Text for analysis section start

New Voron instance lost communication with EBB (can bus)

Basic Information:

Printer Model: Voron 2.4R2
MCU / Printerboard: Manta M8P V2.0 + EBB 2209 RP2040
Host / SBC: BTT CB1
klippy.log klippy.log (637.4 KB)

Hi. Please help to diag and solve problem…

I assemblied a Voron 2.4 with can bus attached head (Stealthburner with EBB2209 RP2040 connected to Manta’s CAN socket) and can’t beat toolhead lost communication issue during print.

What happens:

I start a file to print from Cura and then on random (ussually 3 - 30) layer toolhead fans are stoppped (leds color and brightness not changing), but head moves for 3-5 seconds without extruder. Then it stops and yellow error message appeared in browser.

I was able to print complete benchy two times, two voron cubes and also got many failed prints (30+).
CB1 temperature is allways < 50 degrees (C)
SBC cpu load during print is 3-4%
SBC memory load < 200 Mbytes
No screen or camera installed

I tried:

  • slice file with low speed (40mm/s)

Text for analysis section end

**What the task asks:** Check these statements against the forum post about the Voron losing communication with the EBB, answering yes or no for each and quoting the words that decide it. 1. The host is a BTT CB1. 2. The printer has a camera installed. 3. The SBC cpu load during print is 3-4%.

Raw data section start

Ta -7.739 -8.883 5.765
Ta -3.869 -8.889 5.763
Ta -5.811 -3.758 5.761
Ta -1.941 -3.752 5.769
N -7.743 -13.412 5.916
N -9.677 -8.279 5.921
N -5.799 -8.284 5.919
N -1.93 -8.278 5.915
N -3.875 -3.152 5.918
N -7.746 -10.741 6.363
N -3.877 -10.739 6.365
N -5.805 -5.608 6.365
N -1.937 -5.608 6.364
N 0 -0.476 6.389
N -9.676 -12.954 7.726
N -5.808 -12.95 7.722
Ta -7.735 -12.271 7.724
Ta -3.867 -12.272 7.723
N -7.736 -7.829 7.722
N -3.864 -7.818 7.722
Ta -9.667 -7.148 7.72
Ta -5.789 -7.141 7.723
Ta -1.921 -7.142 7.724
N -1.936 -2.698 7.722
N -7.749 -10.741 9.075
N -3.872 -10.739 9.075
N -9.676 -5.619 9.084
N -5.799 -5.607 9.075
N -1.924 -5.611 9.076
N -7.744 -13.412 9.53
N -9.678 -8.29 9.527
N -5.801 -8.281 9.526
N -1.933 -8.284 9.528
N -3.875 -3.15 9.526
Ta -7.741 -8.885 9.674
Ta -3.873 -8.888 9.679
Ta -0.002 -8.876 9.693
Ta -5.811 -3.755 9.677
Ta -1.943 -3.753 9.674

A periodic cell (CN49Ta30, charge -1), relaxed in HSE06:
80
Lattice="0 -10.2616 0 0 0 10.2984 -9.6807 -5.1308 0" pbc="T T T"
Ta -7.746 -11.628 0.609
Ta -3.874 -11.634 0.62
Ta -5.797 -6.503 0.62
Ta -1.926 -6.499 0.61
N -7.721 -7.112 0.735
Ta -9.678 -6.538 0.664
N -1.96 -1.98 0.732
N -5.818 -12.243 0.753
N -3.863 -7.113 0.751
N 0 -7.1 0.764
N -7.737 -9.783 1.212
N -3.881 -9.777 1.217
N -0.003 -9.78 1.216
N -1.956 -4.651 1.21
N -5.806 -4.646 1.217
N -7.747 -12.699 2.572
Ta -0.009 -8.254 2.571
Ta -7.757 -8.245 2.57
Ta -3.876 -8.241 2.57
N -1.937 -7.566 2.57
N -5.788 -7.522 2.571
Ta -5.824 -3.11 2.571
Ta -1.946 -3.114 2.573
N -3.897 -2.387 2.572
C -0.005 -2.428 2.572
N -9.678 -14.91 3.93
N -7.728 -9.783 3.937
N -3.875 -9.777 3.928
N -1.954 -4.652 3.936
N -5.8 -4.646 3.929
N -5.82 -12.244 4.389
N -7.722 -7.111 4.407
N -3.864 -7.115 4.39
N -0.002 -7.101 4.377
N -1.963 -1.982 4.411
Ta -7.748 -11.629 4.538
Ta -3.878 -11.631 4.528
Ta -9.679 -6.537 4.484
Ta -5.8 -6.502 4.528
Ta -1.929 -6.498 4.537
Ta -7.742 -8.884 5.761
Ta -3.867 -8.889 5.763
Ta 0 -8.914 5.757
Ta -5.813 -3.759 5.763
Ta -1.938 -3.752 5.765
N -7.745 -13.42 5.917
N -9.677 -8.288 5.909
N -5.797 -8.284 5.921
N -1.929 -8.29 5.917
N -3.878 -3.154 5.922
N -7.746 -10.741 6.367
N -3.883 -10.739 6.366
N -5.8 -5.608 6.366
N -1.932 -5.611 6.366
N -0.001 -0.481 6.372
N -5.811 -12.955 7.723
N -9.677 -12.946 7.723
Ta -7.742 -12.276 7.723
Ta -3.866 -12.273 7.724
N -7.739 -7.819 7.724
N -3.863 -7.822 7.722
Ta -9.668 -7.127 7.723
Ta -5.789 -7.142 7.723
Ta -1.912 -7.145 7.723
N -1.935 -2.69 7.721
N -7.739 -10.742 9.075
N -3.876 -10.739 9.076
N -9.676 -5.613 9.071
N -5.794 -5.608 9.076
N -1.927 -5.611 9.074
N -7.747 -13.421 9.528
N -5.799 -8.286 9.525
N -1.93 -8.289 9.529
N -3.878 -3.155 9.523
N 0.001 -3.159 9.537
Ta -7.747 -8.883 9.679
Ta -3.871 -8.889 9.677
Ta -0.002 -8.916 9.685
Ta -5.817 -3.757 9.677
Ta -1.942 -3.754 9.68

Raw data section end
Raw data section start

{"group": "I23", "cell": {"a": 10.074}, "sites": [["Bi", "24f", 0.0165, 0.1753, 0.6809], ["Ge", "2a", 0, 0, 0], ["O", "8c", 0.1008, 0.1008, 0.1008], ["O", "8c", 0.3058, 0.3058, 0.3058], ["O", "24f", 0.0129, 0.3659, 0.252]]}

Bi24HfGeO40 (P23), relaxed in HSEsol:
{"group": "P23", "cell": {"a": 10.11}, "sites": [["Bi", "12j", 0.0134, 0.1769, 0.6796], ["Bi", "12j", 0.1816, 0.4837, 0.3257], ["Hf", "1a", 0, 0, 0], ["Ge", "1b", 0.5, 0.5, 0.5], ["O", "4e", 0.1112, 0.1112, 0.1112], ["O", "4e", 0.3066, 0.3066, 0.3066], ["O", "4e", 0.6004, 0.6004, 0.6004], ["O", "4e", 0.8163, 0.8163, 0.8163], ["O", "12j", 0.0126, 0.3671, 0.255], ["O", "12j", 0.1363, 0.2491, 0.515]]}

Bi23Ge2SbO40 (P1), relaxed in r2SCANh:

Raw data section end
Raw data section start

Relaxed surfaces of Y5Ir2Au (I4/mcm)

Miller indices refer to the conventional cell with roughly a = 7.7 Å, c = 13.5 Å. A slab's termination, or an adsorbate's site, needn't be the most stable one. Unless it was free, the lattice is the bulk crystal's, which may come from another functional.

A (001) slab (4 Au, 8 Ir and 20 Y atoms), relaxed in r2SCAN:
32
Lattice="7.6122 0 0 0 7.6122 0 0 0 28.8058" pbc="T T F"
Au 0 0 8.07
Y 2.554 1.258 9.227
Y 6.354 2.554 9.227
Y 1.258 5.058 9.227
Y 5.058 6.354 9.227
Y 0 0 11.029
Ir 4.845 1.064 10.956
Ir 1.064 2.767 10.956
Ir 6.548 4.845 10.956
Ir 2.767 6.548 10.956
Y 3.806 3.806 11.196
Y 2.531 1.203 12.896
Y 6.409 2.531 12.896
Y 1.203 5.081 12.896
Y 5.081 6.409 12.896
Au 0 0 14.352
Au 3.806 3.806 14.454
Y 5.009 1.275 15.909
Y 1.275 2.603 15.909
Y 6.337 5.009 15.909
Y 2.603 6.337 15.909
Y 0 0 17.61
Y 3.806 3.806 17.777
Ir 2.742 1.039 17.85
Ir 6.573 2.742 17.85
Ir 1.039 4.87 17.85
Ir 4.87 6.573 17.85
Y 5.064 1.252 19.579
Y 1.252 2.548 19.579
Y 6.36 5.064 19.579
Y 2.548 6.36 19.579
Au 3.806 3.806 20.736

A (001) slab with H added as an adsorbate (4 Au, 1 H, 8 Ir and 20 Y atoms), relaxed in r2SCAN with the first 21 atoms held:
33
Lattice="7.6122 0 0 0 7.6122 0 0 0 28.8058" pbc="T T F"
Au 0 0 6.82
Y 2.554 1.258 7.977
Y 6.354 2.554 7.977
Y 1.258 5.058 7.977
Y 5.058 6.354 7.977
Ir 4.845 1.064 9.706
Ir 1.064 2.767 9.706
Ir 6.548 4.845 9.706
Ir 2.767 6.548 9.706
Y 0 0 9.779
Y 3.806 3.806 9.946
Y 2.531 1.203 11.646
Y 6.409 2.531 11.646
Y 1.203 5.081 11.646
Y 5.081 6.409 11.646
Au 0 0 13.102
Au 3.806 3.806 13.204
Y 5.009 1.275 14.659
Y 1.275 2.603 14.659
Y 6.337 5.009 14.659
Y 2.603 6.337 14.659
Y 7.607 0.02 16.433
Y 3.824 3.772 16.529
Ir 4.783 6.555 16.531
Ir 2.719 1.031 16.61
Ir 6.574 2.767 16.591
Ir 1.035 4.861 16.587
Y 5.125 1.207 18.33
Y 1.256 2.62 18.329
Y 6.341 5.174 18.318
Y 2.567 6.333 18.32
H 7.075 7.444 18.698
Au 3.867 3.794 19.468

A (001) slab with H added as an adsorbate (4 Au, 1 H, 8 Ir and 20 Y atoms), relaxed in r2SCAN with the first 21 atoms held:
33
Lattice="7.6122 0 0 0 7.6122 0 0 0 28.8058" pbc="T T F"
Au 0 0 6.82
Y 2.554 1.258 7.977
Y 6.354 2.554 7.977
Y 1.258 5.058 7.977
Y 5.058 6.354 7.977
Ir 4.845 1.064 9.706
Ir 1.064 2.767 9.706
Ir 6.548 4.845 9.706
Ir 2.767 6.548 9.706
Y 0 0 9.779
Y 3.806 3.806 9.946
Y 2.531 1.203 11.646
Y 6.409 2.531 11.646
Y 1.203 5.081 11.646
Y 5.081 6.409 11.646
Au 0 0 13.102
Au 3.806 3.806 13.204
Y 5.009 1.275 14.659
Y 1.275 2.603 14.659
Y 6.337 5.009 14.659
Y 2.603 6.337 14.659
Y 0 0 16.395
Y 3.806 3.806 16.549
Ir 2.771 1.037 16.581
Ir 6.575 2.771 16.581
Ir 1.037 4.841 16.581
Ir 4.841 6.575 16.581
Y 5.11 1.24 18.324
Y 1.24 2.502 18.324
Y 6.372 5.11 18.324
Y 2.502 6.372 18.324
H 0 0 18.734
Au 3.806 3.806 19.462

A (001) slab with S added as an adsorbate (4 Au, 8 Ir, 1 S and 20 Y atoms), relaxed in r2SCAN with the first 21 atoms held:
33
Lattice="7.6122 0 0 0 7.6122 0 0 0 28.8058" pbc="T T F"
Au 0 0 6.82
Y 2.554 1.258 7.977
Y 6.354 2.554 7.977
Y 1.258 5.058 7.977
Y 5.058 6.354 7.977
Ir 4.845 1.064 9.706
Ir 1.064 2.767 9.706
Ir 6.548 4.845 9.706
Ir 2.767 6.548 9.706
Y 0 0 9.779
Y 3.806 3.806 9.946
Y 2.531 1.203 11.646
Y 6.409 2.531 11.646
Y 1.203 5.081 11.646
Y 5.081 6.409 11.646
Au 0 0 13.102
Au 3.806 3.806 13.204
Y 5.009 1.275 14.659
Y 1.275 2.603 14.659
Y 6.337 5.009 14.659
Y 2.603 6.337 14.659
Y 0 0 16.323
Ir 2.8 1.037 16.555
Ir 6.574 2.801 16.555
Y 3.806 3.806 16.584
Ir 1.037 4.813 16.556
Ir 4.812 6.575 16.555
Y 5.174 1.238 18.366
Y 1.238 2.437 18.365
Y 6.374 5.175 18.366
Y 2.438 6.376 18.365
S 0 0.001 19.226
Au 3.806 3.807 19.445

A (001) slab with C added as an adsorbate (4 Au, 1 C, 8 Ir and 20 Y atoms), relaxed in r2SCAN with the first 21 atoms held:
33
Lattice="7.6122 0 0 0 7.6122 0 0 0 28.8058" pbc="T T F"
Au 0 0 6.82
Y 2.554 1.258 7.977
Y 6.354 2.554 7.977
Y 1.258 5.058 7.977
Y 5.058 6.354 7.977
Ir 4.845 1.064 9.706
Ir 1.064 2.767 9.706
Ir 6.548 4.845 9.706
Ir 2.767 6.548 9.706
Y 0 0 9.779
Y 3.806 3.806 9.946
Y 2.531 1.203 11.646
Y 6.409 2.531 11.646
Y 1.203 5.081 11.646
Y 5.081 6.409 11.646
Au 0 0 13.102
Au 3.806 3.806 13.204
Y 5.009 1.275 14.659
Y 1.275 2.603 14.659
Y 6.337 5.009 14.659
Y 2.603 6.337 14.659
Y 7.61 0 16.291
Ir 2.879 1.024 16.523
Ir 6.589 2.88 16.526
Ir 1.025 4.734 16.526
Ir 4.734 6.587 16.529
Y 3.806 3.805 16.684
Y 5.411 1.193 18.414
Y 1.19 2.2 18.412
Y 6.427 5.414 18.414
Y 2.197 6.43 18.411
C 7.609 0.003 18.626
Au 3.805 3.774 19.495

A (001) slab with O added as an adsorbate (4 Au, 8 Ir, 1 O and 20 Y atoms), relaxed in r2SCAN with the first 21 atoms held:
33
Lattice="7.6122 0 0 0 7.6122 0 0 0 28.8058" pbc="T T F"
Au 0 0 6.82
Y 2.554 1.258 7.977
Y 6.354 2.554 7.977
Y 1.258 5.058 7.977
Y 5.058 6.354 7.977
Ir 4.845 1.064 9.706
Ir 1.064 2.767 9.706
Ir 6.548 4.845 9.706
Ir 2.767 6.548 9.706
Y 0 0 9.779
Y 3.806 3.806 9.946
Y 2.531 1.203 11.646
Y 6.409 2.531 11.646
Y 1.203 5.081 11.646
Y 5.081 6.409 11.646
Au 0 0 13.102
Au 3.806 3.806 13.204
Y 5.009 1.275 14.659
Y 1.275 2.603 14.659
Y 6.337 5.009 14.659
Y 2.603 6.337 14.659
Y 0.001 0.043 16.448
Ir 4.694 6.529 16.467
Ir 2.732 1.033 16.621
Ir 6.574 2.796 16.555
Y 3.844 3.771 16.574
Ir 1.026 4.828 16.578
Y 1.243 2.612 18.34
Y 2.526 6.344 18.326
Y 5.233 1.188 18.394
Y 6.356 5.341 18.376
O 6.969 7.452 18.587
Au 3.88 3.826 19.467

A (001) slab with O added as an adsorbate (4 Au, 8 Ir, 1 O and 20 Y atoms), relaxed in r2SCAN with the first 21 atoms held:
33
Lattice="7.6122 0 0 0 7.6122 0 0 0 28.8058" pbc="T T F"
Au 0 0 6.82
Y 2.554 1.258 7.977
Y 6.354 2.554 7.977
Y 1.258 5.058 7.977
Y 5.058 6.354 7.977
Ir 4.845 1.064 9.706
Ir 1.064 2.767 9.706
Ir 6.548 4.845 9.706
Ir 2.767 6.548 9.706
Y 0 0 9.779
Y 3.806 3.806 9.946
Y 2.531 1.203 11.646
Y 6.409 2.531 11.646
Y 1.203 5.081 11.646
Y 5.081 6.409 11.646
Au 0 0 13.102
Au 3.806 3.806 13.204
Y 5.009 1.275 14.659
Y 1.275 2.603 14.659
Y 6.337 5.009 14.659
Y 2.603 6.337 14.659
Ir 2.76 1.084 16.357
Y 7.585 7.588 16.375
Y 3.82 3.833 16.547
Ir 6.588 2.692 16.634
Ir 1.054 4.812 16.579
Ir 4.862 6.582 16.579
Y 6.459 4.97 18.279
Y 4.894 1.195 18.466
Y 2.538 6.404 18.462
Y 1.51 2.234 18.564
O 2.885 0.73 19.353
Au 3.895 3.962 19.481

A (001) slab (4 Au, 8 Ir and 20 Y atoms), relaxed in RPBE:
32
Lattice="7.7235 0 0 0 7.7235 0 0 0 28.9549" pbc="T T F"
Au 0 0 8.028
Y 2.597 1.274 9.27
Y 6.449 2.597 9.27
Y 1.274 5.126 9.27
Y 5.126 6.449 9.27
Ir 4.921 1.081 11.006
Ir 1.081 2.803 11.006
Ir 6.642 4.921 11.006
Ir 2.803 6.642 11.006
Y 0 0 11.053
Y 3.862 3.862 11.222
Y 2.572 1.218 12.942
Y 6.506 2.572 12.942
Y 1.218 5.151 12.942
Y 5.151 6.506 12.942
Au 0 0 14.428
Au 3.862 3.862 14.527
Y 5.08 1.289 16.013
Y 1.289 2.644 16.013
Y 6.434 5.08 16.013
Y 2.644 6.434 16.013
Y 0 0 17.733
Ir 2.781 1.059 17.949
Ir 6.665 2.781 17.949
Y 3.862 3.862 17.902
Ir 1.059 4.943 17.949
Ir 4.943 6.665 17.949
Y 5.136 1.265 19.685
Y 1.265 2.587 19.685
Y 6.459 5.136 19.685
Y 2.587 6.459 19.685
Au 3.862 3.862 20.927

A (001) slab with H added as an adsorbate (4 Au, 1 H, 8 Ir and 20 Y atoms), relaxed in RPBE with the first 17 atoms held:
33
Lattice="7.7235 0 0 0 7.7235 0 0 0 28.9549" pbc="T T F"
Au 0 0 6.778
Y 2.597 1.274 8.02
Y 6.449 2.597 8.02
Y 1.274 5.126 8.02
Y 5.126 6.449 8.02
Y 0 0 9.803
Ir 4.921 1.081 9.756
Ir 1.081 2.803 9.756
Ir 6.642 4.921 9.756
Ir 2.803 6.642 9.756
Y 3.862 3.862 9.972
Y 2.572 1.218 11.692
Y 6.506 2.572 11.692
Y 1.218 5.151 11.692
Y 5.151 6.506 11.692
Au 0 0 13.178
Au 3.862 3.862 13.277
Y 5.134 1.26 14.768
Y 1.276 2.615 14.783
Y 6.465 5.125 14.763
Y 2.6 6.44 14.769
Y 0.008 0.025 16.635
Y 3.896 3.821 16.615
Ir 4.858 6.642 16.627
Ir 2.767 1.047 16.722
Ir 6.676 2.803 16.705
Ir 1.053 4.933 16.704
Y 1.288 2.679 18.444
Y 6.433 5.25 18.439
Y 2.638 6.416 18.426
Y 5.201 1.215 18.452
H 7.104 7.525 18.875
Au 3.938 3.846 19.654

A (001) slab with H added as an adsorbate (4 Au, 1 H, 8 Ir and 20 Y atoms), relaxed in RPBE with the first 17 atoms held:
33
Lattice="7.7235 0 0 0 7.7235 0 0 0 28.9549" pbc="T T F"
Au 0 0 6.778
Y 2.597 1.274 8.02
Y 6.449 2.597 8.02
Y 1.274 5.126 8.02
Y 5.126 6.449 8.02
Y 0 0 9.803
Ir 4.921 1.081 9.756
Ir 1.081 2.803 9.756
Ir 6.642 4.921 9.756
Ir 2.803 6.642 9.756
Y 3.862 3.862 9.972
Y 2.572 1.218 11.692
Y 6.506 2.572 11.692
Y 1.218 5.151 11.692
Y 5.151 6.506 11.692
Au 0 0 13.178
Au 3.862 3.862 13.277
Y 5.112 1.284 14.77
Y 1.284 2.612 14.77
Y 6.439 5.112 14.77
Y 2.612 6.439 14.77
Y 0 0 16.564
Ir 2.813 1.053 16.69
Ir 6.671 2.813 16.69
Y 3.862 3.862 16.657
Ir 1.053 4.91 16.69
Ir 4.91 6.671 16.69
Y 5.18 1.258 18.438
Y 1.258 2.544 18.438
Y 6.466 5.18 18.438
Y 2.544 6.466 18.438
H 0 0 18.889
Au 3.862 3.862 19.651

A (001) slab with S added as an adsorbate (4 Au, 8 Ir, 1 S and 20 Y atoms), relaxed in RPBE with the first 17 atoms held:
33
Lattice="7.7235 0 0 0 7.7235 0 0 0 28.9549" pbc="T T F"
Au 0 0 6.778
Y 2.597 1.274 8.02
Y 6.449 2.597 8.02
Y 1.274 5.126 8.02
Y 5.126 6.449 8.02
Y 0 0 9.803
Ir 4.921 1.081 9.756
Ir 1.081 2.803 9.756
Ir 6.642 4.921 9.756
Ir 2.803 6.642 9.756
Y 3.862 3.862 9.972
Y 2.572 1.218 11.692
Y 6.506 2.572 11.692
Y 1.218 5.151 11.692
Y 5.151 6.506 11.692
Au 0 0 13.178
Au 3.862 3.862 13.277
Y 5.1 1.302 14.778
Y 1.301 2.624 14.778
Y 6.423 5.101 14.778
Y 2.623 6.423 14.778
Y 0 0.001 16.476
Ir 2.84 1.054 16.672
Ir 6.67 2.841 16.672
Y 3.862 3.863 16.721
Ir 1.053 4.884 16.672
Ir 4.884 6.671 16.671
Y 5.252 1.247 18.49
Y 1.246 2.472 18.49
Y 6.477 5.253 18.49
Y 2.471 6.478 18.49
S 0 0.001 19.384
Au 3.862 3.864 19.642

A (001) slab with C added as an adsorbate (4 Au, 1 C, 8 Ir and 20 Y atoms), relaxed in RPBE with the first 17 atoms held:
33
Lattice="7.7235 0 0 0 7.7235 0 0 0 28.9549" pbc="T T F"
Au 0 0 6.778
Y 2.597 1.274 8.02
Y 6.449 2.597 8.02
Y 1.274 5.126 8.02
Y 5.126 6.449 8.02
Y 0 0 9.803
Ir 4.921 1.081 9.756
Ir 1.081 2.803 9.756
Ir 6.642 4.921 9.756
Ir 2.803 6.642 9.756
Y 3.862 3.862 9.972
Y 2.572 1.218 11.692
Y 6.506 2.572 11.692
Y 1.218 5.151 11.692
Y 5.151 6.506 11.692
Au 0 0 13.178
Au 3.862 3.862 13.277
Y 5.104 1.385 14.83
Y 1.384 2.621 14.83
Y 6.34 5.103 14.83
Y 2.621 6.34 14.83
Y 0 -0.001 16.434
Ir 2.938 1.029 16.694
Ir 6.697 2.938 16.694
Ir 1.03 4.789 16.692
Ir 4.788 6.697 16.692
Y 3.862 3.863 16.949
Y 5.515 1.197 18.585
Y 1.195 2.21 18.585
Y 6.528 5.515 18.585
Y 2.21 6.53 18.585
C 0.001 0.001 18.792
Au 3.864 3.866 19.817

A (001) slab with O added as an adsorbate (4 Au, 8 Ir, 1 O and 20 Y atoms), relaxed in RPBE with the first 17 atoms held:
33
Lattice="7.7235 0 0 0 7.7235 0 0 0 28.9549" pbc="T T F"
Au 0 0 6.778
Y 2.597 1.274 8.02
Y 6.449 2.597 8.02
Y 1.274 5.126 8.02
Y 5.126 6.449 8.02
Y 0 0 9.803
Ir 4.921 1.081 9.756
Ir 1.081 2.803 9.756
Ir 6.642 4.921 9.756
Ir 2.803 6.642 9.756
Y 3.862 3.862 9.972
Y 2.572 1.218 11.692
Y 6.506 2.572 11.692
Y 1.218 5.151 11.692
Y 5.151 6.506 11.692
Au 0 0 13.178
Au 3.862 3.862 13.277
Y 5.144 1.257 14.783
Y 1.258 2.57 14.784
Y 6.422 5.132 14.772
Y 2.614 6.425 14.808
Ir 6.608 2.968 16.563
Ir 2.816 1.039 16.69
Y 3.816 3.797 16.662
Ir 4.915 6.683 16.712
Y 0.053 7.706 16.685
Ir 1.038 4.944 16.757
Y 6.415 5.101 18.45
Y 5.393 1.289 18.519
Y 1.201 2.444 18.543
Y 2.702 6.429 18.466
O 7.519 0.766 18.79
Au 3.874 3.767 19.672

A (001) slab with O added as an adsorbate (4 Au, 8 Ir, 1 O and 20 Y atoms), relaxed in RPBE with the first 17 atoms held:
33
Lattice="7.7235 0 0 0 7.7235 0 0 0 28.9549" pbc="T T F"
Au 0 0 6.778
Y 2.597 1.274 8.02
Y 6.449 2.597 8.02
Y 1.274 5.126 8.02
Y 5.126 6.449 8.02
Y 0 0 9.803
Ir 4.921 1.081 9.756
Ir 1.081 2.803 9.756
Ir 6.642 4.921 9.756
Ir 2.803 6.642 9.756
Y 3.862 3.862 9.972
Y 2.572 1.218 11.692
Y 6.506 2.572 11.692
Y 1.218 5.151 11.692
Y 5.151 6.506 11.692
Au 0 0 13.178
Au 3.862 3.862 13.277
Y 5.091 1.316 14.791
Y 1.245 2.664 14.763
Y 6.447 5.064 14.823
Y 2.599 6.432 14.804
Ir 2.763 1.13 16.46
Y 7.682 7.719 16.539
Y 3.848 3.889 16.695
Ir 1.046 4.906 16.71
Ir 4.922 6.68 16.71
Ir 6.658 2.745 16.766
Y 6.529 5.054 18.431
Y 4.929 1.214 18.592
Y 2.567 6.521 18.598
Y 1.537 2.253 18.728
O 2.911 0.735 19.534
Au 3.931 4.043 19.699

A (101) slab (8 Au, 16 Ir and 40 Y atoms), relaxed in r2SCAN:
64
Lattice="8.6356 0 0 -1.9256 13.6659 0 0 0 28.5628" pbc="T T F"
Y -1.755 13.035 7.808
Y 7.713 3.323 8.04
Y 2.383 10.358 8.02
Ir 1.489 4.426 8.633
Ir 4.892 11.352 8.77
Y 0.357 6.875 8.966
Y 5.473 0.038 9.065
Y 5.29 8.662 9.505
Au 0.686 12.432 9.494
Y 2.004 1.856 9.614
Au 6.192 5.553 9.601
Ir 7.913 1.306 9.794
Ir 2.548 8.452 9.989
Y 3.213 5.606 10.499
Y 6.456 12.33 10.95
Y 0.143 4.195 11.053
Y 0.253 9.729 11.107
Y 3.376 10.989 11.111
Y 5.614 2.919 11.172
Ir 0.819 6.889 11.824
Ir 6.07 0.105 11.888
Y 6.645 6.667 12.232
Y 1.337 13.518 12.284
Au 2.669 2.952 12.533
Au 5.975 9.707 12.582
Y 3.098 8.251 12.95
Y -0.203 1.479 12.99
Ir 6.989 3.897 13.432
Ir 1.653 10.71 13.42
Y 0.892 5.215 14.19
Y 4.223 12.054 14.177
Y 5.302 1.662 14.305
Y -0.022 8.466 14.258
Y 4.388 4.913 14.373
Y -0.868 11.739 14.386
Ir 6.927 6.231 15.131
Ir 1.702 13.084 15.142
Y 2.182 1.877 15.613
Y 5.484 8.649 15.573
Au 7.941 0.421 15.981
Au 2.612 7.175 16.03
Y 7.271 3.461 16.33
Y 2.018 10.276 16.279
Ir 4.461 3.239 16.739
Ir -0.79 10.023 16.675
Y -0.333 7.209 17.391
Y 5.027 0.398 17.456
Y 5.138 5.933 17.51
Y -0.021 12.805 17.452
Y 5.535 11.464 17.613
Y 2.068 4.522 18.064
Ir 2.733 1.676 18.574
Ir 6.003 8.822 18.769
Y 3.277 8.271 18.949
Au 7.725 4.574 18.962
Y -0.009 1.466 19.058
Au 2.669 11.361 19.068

Raw data section end

**Response to this exercise:**
1. Yes: "Host / SBC: BTT CB1"
2. No: "No screen or camera installed"
3. Yes: "SBC cpu load during print is 3-4%"